Learning for Justice’s framework for teaching about American slavery can be used to supplement current curriculum or to guide the creation of new curriculum that more honestly and courageously tells the story of American slavery—one that includes the enslavement of both African and Indigenous peoples. Our goal is to inspire a widespread commitment to robust, effective and accurate teaching about American slavery in K-12 classrooms. This history, however difficult, is fundamental to understanding our nation’s past, present and future. Recognizing the myriad ways the history of slavery continues to manifest in our daily lives is fundamental to the realization of a true democracy and a just future.
For teachers concerned about walking the fine line between overloading students and sugarcoating the truth, the framework begins with 10 Key Concepts, important ideas that students—and educators—need to truly understand if they are to grasp the historical significance of slavery. Broad student learning outcomes are defined for grades K-5 with 20 Essential Knowledge sections, and for grades 6-12 with 22 Summary Objectives. The Essential Knowledge sections and Summary Objectives allow students to gain the deeper understanding as outlined in the Key Concepts and can be viewed as practical guides to help plan instruction. The framework also provides additional support for teaching each idea.

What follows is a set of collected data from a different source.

Computed values

## tetragonal Ir5InGa4 in #123
r2SCAN meta-GGA results
cell parameter a: 2.993 angstrom
unit-cell parameter c: 16.13 angstrom
calculated density: 15.57 g/cm³
average nearest-neighbor distance: 2.613 angstrom
minimum interatomic distance: 2.564 angstrom

## orthorhombic TiRhAs in #62, zirconium replacing titanium (Zr_Ti), 25% Zr
r2SCAN meta-GGA results
cell parameter a: 6.445 angstrom
b: 3.839 angstrom
unit-cell parameter c: 7.443 angstrom
average distance from the dopant site to its 15 nearest neighbors: 3.016 angstrom
volume change per atom: 2.749 %

## monoclinic MoNbAs3 in #12, germanium replacing arsenic (Ge_As) (next to 3 Mo and 1 Nb), 1 in 18
r2SCAN meta-GGA results
cell parameter a: 13.88 angstrom
b: 3.302 angstrom
unit-cell parameter c: 10.03 angstrom
average distance from the dopant site to its 4 nearest neighbors: 2.611 angstrom
volume change per atom: -0.527 %

## Co2PtNi3 in Amm2
DFT (PBEsol) results
cell parameter a: 4.071 angstrom
b: 2.570 angstrom
unit-cell parameter c: 13.02 angstrom

## rhombohedral Ca4Ag2ZnGa in #166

If the topic is taught with adequate breadth and depth, young people—who will become decision makers of the future—will have the ability to contextualize how the world they inhabit today was shaped by the institution of slavery and its ideological progeny, white supremacy, and draw connections between historical events and concurrent strategies for racial equality.
The framework reflects the work of scholars and experts in history, child development, educational psychology and children’s literature. They have built a remarkable path, and we hope many teachers and curriculum specialists will join us on this journey.